> _WHAT THE TASK ASKS_:
Print, exactly as they stand, the lines from the start of the listing to the line containing "IrPdTiZn & I-4m2, #119", inclusive.

=== Section Start ===

Computed values

1. USc2NaO6 [R3, no. 146]: r2SCAN+U shifted to the HSE06 gap threshold energy for direct absorption of 1 per micrometer 3.86 eV, calculated absorption onset energy minus bandgap 0.03 eV, threshold energy for direct absorption of 10 per micrometer 5.34 eV, direct absorption coefficient at 589 nm 0.00 per μm, limiting efficiency of a 0.5-micrometre-thick solar cell based on the direct absorption spectrum 0.1 %
2. Ag2SiTe3 [P2_1/c, no. 14]: r2SCAN+rVV10 centre of gravity of the occupied Te 5p states with respect to the top of the valence band -2.83 eV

DFT results

Formula & Symmetry & Case & Functional & Isomer shift against Ir metal (Ir) [mm/s] \\
\hline
IrPdTiZn & I-4m2, #119 & Ir-193 Moessbauer spectrometry & DFT (r2SCAN) & 0.53 \\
At the PBEsol+U level, triclinic WCuO4 (remark: not the ground state) shows a maximum local spin moment of 0.001 Bohr magnetons. When it is measured, the ordered moment is 0.67 μB (for Cu).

=== Section End ===

> _WRITTEN RESPONSE_:
Computed values

1. USc2NaO6 [R3, no. 146]: r2SCAN+U shifted to the HSE06 gap threshold energy for direct absorption of 1 per micrometer 3.86 eV, calculated absorption onset energy minus bandgap 0.03 eV, threshold energy for direct absorption of 10 per micrometer 5.34 eV, direct absorption coefficient at 589 nm 0.00 per μm, limiting efficiency of a 0.5-micrometre-thick solar cell based on the direct absorption spectrum 0.1 %
2. Ag2SiTe3 [P2_1/c, no. 14]: r2SCAN+rVV10 centre of gravity of the occupied Te 5p states with respect to the top of the valence band -2.83 eV

DFT results

Formula & Symmetry & Case & Functional & Isomer shift against Ir metal (Ir) [mm/s] \\
\hline
IrPdTiZn & I-4m2, #119 & Ir-193 Moessbauer spectrometry & DFT (r2SCAN) & 0.53 \\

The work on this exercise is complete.